**What this task involves:**
List, in order of appearance, the date and time given in every line of the email thread on live migration vs device assignment that ends with "wrote:", along with the name of the person who wrote the message.

**Page extract:**
BEGIN

Re: [Qemu-devel] live migration vs device assignment (motivation)

Alexander Duyck Sun, 13 Dec 2015 11:30:49 -0800

On Sun, Dec 13, 2015 at 7:47 AM, Lan, Tianyu <[email protected]> wrote:
>
>
> On 12/11/2015 1:16 AM, Alexander Duyck wrote:
>>
>> On Thu, Dec 10, 2015 at 6:38 AM, Lan, Tianyu <[email protected]> wrote:
>>>
>>>
>>>
>>> On 12/10/2015 7:41 PM, Dr. David Alan Gilbert wrote:
>>>>>
>>>>>
>>>>> Ideally, it is able to leave guest driver unmodified but it requires
>>>>> the
>>>>>>
>>>>>> hypervisor or qemu to aware the device which means we may need a
>>>>>> driver
>>>>>> in
>>>>>> hypervisor or qemu to handle the device on behalf of guest driver.
>>>>
>>>>
>>>> Can you answer the question of when do you use your code -
>>>>      at the start of migration or
>>>>      just before the end?
>>>
>>>
>>>
>>> Just before stopping VCPU in this version and inject VF mailbox irq to
>>> notify the driver if the irq handler is installed.
>>> Qemu side also will check this via the faked PCI migration capability
>>> and driver will set the status during device open() or resume() callback.
>>
>>
>> The VF mailbox interrupt is a very bad idea.  Really the device should
>> be in a reset state on the other side of a migration.  It doesn't make
>> sense to have the interrupt firing if the device is not configured.

END

**Information supplied:**

BEGIN

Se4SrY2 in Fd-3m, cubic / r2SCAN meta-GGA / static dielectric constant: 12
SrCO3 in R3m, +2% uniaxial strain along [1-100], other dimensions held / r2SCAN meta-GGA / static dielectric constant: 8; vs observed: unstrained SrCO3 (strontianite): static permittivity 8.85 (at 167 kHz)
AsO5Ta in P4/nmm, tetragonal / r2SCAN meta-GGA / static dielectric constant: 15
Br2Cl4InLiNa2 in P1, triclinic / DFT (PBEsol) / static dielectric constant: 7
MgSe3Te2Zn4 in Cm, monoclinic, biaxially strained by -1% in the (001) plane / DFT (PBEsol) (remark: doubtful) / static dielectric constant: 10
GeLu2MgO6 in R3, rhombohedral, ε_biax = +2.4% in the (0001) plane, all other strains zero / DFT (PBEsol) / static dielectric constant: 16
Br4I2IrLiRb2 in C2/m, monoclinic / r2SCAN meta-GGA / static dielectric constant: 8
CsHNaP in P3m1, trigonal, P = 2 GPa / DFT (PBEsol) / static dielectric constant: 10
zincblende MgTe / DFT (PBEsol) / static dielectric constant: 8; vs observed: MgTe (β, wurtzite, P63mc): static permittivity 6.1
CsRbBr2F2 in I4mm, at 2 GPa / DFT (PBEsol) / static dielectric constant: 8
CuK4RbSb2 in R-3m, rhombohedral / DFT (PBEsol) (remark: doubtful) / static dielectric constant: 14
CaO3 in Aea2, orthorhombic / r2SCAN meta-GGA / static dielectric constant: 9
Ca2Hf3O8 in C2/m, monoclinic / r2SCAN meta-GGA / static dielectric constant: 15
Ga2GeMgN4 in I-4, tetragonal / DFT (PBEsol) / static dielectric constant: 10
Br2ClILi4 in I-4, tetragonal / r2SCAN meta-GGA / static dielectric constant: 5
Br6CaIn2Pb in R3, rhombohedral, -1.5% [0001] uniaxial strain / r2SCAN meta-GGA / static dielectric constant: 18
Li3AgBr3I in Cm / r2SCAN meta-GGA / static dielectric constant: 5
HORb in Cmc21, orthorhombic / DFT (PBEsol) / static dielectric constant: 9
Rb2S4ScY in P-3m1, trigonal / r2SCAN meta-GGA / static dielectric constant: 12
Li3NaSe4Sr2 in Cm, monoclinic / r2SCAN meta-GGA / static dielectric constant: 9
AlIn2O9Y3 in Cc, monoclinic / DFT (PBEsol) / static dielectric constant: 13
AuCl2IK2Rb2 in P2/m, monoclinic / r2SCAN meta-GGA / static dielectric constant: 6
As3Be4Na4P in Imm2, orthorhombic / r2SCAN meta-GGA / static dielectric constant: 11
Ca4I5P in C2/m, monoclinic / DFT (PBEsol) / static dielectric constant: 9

END

**Solution to the problem:**
- Sun, Dec 13, 2015 at 7:47 AM: Lan, Tianyu
- 12/11/2015 1:16 AM: Alexander Duyck
- Thu, Dec 10, 2015 at 6:38 AM: Lan, Tianyu
- 12/10/2015 7:41 PM: Dr. David Alan Gilbert